Belle Isle Aquarium
The Beaux-Arts aquarium boasts a vast collection of saltwater and freshwater fish on an island in the Detroit River.
On opening day, in 1904, some 5,000 visitors queued up to file past 44 fish tanks and beautiful green-tiled walls, the color of water-slicked algae. Over the next few years, thousands of visitors continued to shuffle through each day.
At the time, the Beaux Arts building was one of the largest aquariums in the world, and a dispatch in the Detroit News noted “there or only some six or seven other permanent aquaria known.”
Designed by architects Albert Kahn and George D. Mason, the building featured a massive central tank, grand pillars, and an ornate facade. Above the entrance is a carving of Neptune, the Roman god of the seas, and the city’s seal and motto: Speramus meliora; resurget cineribus (“We hope for better things; it will rise from the ashes”).

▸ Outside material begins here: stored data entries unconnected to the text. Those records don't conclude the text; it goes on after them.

Simulation summary

crystal & theory & remark & result \\
\hline
P-4m2 Si3Ge(110) [diamond structure (100)] on Cmc21 SrBi2Ta2O9(100) & r2SCAN+rVV10 & - & work of separation 3.17 J/m²; shortest distance across 1.64 Å; interface dipole 2.31 eV \\
cubic NaBr(100) covered by orthorhombic KCuO2(010) & r2SCAN+rVV10 & - & work of separation 0.171 J/m²; shortest distance across 3.21 Å; interface dipole -0.548 eV \\
I4/mmm TaNi2(001) on C2/m Al2O3(100), fit 2 & r2SCAN+rVV10 & this method failed a lab check: work of separation & work of separation 0.709 J/m² \\
cubic Ge(100) covered by tetragonal NaMgAs(001) & r2SCAN+rVV10 & - & work of separation 0.682 J/m²; shortest distance across 2.59 Å; interface dipole -2.11 eV \\
tetragonal YPO4(110) covered by face-centered cubic Ag(111) & r2SCAN+rVV10 & this method failed a lab check: work of separation & work of separation 0.584 J/m² \\
P21/m ZrSe3(001) on Pm-3m SrTiO3(110) & r2SCAN+rVV10 & - & work of separation 0.378 J/m²; shortest distance across 3.33 Å; interface dipole -0.231 eV \\
P2/c InNbO4(110) on F-43m ZnTe(110) & r2SCAN+rVV10 & - & work of separation 0.478 J/m²; shortest distance across 1.94 Å; interface dipole -0.00587 eV \\
cubic RbCl(100) covered by cubic ZrN(100) & r2SCAN+rVV10 & this method failed a lab check: work of separation & work of separation 0.427 J/m² \\
I4/mmm OsAl2(001) on Fm-3m SrO(100) & r2SCAN+rVV10 & - & work of separation 0.966 J/m²; shortest distance across 1.83 Å; interface dipole 2.75 eV \\
orthorhombic YAlO3(001) covered by sillenite-type Bi12GeO20(110), fit 2 & r2SCAN+rVV10 & - & work of separation 1.24 J/m²; shortest distance across 1.89 Å; interface dipole -0.718 eV \\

Over the next hundred years, this small structure on an island in the Detroit River, partway between the U.S. and Canada, would become the oldest continually operating aquarium in America.

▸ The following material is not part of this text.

Simulation summary

Within r2SCAN-D4//PBE0-D3(BJ), the gas-phase reaction SiHCl3 → SiCl2 + HCl (remark: not checked against measurements) is found to have an enthalpy of activation, ΔH‡, at T = 298 K for one step of 266.7 kJ mol⁻¹.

Local legend says that the basement was home to a Prohibition-era speakeasy, and that, during a time of cinched purses and hungry bellies, a sea turtle named “Big Pete” was sold to the local fish market, where it was fated to become soup.
The building rebounded over the years: Tanks made from wood and glue were replaced with sturdy concrete ones, and at its height, the collection included more than 3,600 fish.
The tanks were full of freshwater and saltwater fish until 2005, when the cash-stripped city closed the aquarium as a cost-cutting measure. Local citizens voted to reopen it, and spent years lobbying to do so. The Belle Isle Conservancy, a nonprofit volunteer group, restored and reopened the building in 2012.
Know Before You Go
The aquarium is open Friday to Sunday from 10 a.m. to 4 p.m. Admission is free, but there is a cost to drive a car onto the island.